** SELECTED EXCERPT **
+ + + + + + +

[texhax] dvi vs pdf

Pierre MacKay Pierre.MacKay at comcast.net
Thu Dec 2 20:02:17 CET 2010


On 12/2/2010 10:40 AM, Michael Barr wrote:
> Here is my reaction to the various replies I have received.  First, as 
> long as TeX is TeX it will be required to produce dvi files.  As for 
> pdf, I have no doubt that when it is no longer supported, there will 
> be converters.  But the journal I help edit has several hundred papers 
> in pdf format (most also in dvi and ps).  Who will convert them.  It 
> would be a huge job and we run on zero budget.  To see what can 
> happen, what would you do with a Word file from, say, 1990?  Each 
> version of Word can handle files from the previous version or two, but 
> no further.  So unless that file was continually updated from version 
> to version, it is effectively dead.  I don't expect this to happen 
> with pdf, but it illustrates the problems.
>
> I have one further problem with pdf.  I am accustomed to compiling a 
> file, previewing it, making changes and then iterate.  I cannot do 
> that with the Adobe reader.  I cannot write a new pdf file while the 
> old one is loaded. So exit the file from the reader, then compile the 
> new version, load the new file, and then find your place again.  I 
> find this intolerable. Someone once suggested a different pdf reader 
> and I tried it and found it unsatisfactory in other ways (I no longer 
> recall why).  I'll stick to dvi, thank you.
>
Hear Hear!!!

I think I make about 50 passes through DVI for each article I prepare 
for the journals I set.  Many of them are at the last stage---page 
balancing---which often depends on adjustments as much as five pages 
earlier than the bad page break I am correcting.

+ + + + + + +

** WHAT YOU WILL DO **
List, in order, the four steps that the dvi vs pdf email gives in the sentence beginning "So exit the file from the reader".

** ENTRIES SHOWN **
+ + + + + + +

S 3.795 0.752 20.087
K 0 22.862 20.213

A (10-17) slab (26 K, 80 S and 48 Sc atoms), relaxed in r2SCAN+rVV10 with the first 58 atoms held:
154
Lattice="7.4908 0 0 -3.7454 38.5061 0 0 0 28.0933" pbc="T T F"
Sc 0 19.048 11.984
Sc 3.745 19.045 12.001
Sc -1.861 38.254 12.011
Sc 1.861 38.254 12.011
S 0 1.481 12.432
S 3.745 1.488 12.435
S -1.874 20.707 12.451
S 1.874 20.707 12.451
K 1.873 3.952 12.558
K 5.618 3.952 12.558
K 0 23.205 12.558
S 0 6.417 12.68
S 3.745 6.423 12.683
S -1.874 25.704 12.665
S 1.874 25.704 12.665
Sc 1.861 8.157 13.105
Sc 5.63 8.157 13.105
Sc 0 27.363 13.132
Sc 3.745 27.365 13.115
S 0 9.885 13.54
S 3.745 9.895 13.545
S -1.872 29.238 13.506
S 1.872 29.238 13.506
K 1.87 12.26 13.711
K 5.621 12.26 13.711
S 3.745 14.919 13.745
S 0 14.913 13.751
Sc 0 31.136 13.884
Sc 3.745 31.135 13.871
Sc 1.883 16.557 14.231
Sc 5.608 16.557 14.231
S -1.876 32.765 14.348
S 1.876 32.765 14.348
K 3.745 35.428 14.392
S -1.866 37.796 14.547
S 1.866 37.796 14.547
S 0 18.447 14.591
S 3.745 18.444 14.593
Sc 0 1.022 14.986
Sc 3.745 1.015 14.975
Sc -1.886 20.311 14.963
Sc 1.886 20.311 14.963
S 1.877 2.76 15.422
S 5.613 2.76 15.422
S 0 21.986 15.431
S 3.745 21.981 15.431
K 0 5.227 15.54
K 3.745 5.227 15.54
K -1.873 24.48 15.54
K 1.873 24.48 15.54
S 0 26.98 15.649
S 3.745 26.974 15.65
S 1.877 7.695 15.658
S 5.613 7.695 15.658
Sc 0 9.432 16.094
Sc 3.745 9.44 16.106
Sc -1.86 28.649 16.118
Sc 1.86 28.649 16.118
K 0 34.259 6.439
S 0 12.916 7.318
S 3.745 12.782 7.494
Sc 1.862 14.031 8.28
Sc 5.628 14.031 8.28
S -1.867 35.425 8.34
S 1.867 35.425 8.34
S 0 16.081 8.689
S 3.745 16.073 8.667
Sc 3.745 36.909 9.141
Sc 0 36.928 9.211
K 0 2.673 9.279
K 3.745 2.675 9.26
Sc 1.873 17.764 9.295
Sc 5.618 17.764 9.295
S 1.868 0.172 9.418
S 5.622 0.172 9.418
S 0 19.484 9.412
S 3.745 19.469 9.407
S 3.745 24.66 9.408
K -1.939 22.036 9.51
K 1.939 22.036 9.51
S 1.87 5.125 9.595
S 5.62 5.125 9.595
S 0 24.543 9.605
K 3.745 10.806 10.082
Sc 0 6.73 10.236
Sc 3.745 6.714 10.25
Sc -1.883 26.049 10.247
Sc 1.883 26.049 10.247
S 1.868 8.467 10.529
S 5.623 8.467 10.529
S 0 27.979 10.454
S 3.745 27.991 10.472
S 1.874 13.657 10.77
S 5.617 13.657 10.77
Sc -1.872 29.751 11.108
Sc 1.872 29.751 11.108
K -1.842 34.042 11.136
K 1.842 34.042 11.136
Sc 0 15.261 11.243
Sc 3.745 15.263 11.249
S 0 31.422 11.254
S 3.745 31.427 11.267
S 0 36.469 11.634
S 3.745 36.455 11.575
S 1.871 17.165 11.694
S 5.62 17.165 11.694
S 0 30.541 16.417
S 3.745 30.54 16.411
S 1.887 11.219 16.519
S 5.603 11.219 16.519
K 0 13.611 16.654
Sc -1.859 32.443 16.822
Sc 1.859 32.443 16.822
S 1.869 16.246 16.912
S 5.622 16.246 16.912
Sc 0 17.946 16.983
Sc 3.745 17.944 16.978
S 0 34.073 17.273
S 3.745 34.077 17.279
S 0 0.717 17.628
S 3.745 0.731 17.629
S -1.866 19.692 17.642
S 1.866 19.692 17.642
K -1.841 36.833 17.7
K 1.841 36.833 17.7
Sc 1.873 2.502 17.86
Sc 5.618 2.502 17.86
Sc 3.745 21.642 17.856
Sc 0 21.681 17.873
S 0 4.076 18.507
S 3.745 4.079 18.508
S -1.889 23.097 18.524
S 1.889 23.097 18.524
S 3.745 9.049 18.695
S -1.883 28.285 18.674
S 1.883 28.285 18.674
K 1.869 6.544 18.828
K 5.622 6.544 18.828
S 0 9.082 18.762
Sc 0 29.943 18.821
Sc 3.745 29.967 18.817
Sc 1.887 10.802 18.931
Sc 5.603 10.802 18.931
K 3.745 25.694 18.966
S -1.872 31.687 19.421
S 1.872 31.687 19.421
S 0 12.441 19.59
K 1.992 14.553 19.666
K 5.498 14.553 19.666
Sc 0 33.714 19.743
Sc 3.745 33.717 19.753
S 3.745 12.225 19.937
S -1.872 35.028 20.468
S 1.872 35.028 20.468

A (10-14) slab (26 K, 80 S and 48 Sc atoms), relaxed in r2SCAN+rVV10 with the first 77 atoms held:
154
Lattice="7.4908 0 0 0 36.4474 0 0 0 30.3008" pbc="T T F"
S 1.88 7.91 12.315
S 5.611 7.91 12.315
Sc 1.861 16.894 12.344
Sc 5.63 16.894 12.344
S 1.872 26.032 12.344
S 5.619 26.032 12.344
Sc 1.886 35.077 12.368
Sc 5.605 35.077 12.368
S 0 0.408 13.039
S 3.745 0.412 13.038
Sc 0 9.547 13.032
Sc 3.745 9.542 13.02
Sc 0 27.821 13.02
Sc 3.745 27.816 13.037
S 0 18.527 13.056
S 3.745 18.536 13.062
K 1.87 20.843 13.614
K 5.621 20.843 13.614
Sc 1.883 2.214 13.705
Sc 5.608 2.214 13.705
S 1.877 11.19 13.747
S 5.613 11.19 13.747
S 1.874 29.382 13.753
S 5.617 29.382 13.753
S 0 23.453 14.087
S 3.745 23.46 14.082
K 0 13.605 14.267
K 3.745 13.605 14.267
K 0 31.829 14.267
S 0 3.757 14.447
S 3.745 3.751 14.452
S 1.877 16.02 14.787
S 5.613 16.02 14.787
Sc 1.883 24.997 14.829
Sc 5.608 24.997 14.829
S 1.874 34.276 14.781
S 5.617 34.276 14.781
K 1.87 6.368 14.92
K 5.621 6.368 14.92
S 0 8.683 15.478
S 3.745 8.674 15.472
Sc 0 17.663 15.502
Sc 3.745 17.668 15.514
S 0 26.802 15.494
S 3.745 26.799 15.496
Sc 0 35.836 15.514
Sc 3.745 35.842 15.497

+ + + + + + +

** SOLUTION BELOW **
- Exit the file from the reader
- Compile the new version
- Load the new file
- Find your place again